What you are asked to do
In full and without alteration, write out the records.

── Information provided

formula & symmetry & case & theory & remark & calculated energy band gap [eV] & observed \\
\hline
Pd7Cd & Fm-3m & - & HISS+SOC & - & 0.0 & - \\
Sn3SeS5 & R3 & -2.25% uniaxial strain along [11-20], other dimensions held & GW (G0W0 from r2SCAN) & - & 2.2 & - \\
InTi2LaC & P4/mmm & on the lattice of LaTi2AlC & SCAN+rVV10 & - & 0.0 & - \\
WZrS3Te & P3m1 & - & vdW-DF2 & - & 0.0 & - \\
CIN & R3m & at 2 GPa & HSE06+D3 & - & 5.4 & - \\
Sn2TiO4 & P-3m1 & - & HSE06 & - & 2.6 & Sn2TiO4 (P42/mbc): optical gap 1.5 eV (roughly, the onset of the photovoltage, at an unstated temperature, by surface photovoltage spectroscopy, on a powder) \\
Na2HgO2 & I4/mmm & - & GLLB-SC & - & 4.0 & - \\
Mg2GeSiAs4 & I-4 & on the lattice of Mg2SnSiAs4 & CAM-B3LYP & - & 4.0 & - \\
PtNb2Hf & P42/mmc & - & PBEsol & - & 0.0 & - \\
RbO2Cl & Cmcm & -0.5% biaxial strain in the (001) plane & MVS & - & 3.0 & - \\
Ag3AsSe4 & P-43m & -2.4% biaxial strain in the (111) plane, other dimensions held & HSE06 & doubtful & 0.3 & - \\
Mo2SSe3 & C2/m & - & BEEF-vdW & - & 1.1 & - \\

────

Answer to this exercise
formula & symmetry & case & theory & remark & calculated energy band gap [eV] & observed \\
\hline
Pd7Cd & Fm-3m & - & HISS+SOC & - & 0.0 & - \\
Sn3SeS5 & R3 & -2.25% uniaxial strain along [11-20], other dimensions held & GW (G0W0 from r2SCAN) & - & 2.2 & - \\
InTi2LaC & P4/mmm & on the lattice of LaTi2AlC & SCAN+rVV10 & - & 0.0 & - \\
WZrS3Te & P3m1 & - & vdW-DF2 & - & 0.0 & - \\
CIN & R3m & at 2 GPa & HSE06+D3 & - & 5.4 & - \\
Sn2TiO4 & P-3m1 & - & HSE06 & - & 2.6 & Sn2TiO4 (P42/mbc): optical gap 1.5 eV (roughly, the onset of the photovoltage, at an unstated temperature, by surface photovoltage spectroscopy, on a powder) \\
Na2HgO2 & I4/mmm & - & GLLB-SC & - & 4.0 & - \\
Mg2GeSiAs4 & I-4 & on the lattice of Mg2SnSiAs4 & CAM-B3LYP & - & 4.0 & - \\
PtNb2Hf & P42/mmc & - & PBEsol & - & 0.0 & - \\
RbO2Cl & Cmcm & -0.5% biaxial strain in the (001) plane & MVS & - & 3.0 & - \\
Ag3AsSe4 & P-43m & -2.4% biaxial strain in the (111) plane, other dimensions held & HSE06 & doubtful & 0.3 & - \\
Mo2SSe3 & C2/m & - & BEEF-vdW & - & 1.1 & - \\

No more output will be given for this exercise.